About Asteroids, meteors and meteorites

Minor planets orbit between Mars and Jupiter.

About Asteroids, meteors and meteorites

Asteroids are minor planets (small Solar System bodies and dwarf planets) that are not comets, especially those of the inner Solar System. They have also been called planetoids, especially the larger ones. These terms have historically been applied to any astronomical object orbiting the Sun that did not show the disk of a planet and was not observed to have the characteristics of an active comet, but as small objects in the outer Solar System were discovered, their volatile-based surfaces were found to more closely resemble comets, and so were often distinguished from traditional asteroids.

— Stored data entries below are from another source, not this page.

{"compound": "K2AgAuTe2 (11-20) surface", "space_group": "P-6m2, hexagonal", "system": "9.4 Å thin film", "method": "PBEsol", "electron affinity [eV]": 2.85}
{"compound": "tetragonal lithium lutetium fluoride (101) surface", "system": "9.2 Å thin film", "method": "r2SCAN+SOC", "electron affinity [eV]": 1.27}
{"compound": "NbMoSi", "space_group": "Pnma, orthorhombic", "system": "V_Si^{0} defect, relative to the pure elements, supercell of 24 atoms", "method": "HSE06", "remark": "doubtful: it includes the strain energy of another functional's geometry", "formation energy [eV]": 3.37}
{"compound": "zirconium(IV) nitride", "space_group": "R-3m, rhombohedral", "system": "C_N defect (3-fold site), 1 out of 28", "method": "r2SCAN", "lattice constant a [Å]": 3.433, "lattice constant c [Å]": 25.41, "mean distance from the doped site to its 3 nearest neighbours [Å]": 2.277, "change in volume per atom [%]": 0.238}
{"compound": "Hf2AlN MAX phase", "system": "N_i^{0} defect, cell size N_atoms = 32", "method": "PBEsol", "density of states within about 0.4 eV of the Fermi level [states/eV per atom]": 0.355}
{"compound": "AuCu3-type YSn3 (111) surface", "system": "5.4 Å thin film", "method": "LDA", "remark": "doubtful", "work function [eV]": 4.19}
{"compound": "Te4O9", "space_group": "R-3, rhombohedral", "system": "Fe_Te defect (6-fold site), 1 out of 8", "method": "PBEsol+DMFT", "largest lasting moment of a d shell in the paramagnet [μB]": 2.968, "largest instantaneous moment of a d shell [μB]": 3.225}
{"compound": "Cs2LiMnH6", "space_group": "P-3", "system": "neutral He interstitial, 30-atom cell, from the pure elements", "method": "LAK", "remark": "doubtful: it includes the strain energy of another functional's geometry", "formation energy [eV]": 0.40}
{"compound": "zirconium monosulfide (100) surface", "space_group": "P4/nmm, tetragonal", "system": "5.4 Å thin film", "method": "r2SCAN+SOC", "surface energy [J/m2]": 1.36}
{"compound": "AuSnSb2", "space_group": "I-42d, tetragonal", "method": "r2SCAN", "density of states within about 0.4 eV of the Fermi level [states/eV per atom]": 0.433}
{"compound": "Ca8Ga2Si", "space_group": "C2/m, monoclinic", "method": "r2SCAN", "shortest distance between two atoms [Å]": 3.048}
{"compound": "Ti3GeO8", "space_group": "Cmmm, orthorhombic", "system": "V_Ti^{0} defect (site 2 of 2), cell size N_atoms = 24", "method": "r2SCAN", "mean outward shift of the defect site's first shell of neighbours [Å]": 0.148, "largest shift of a host atom [Å]": 0.204}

Thus the term asteroid has come increasingly to refer specifically to the small bodies of the inner Solar System out to the orbit of Jupiter. They are grouped with the outer bodies—centaurs, Neptune trojans, and trans-Neptunian objects—as minor planets, which is the term preferred in astronomical circles. In this article the term "asteroid" refers to the minor planets of the inner Solar System.

There are millions of asteroids, many thought to be the shattered remnants of planetesimals, bodies within the young Sun's solar nebula that never grew large enough to become planets. The large majority of known asteroids orbit in the asteroid belt between the orbits of Mars and Jupiter or co-orbital with Jupiter (the Jupiter Trojans). However, other orbital families exist with significant populations, including the near-Earth asteroids. Individual asteroids are classified by their characteristic spectra, with the majority falling into three main groups: C-type, S-type, and M-type. These were named after and are generally identified with carbon-rich, stony, and metallic compositions, respectively.

Only one asteroid, 4 Vesta, which has a relatively reflective surface, is normally visible to the naked eye, and this only in very dark skies when it is favorably positioned. Rarely, small asteroids passing close to Earth may be naked-eye visible for a short time.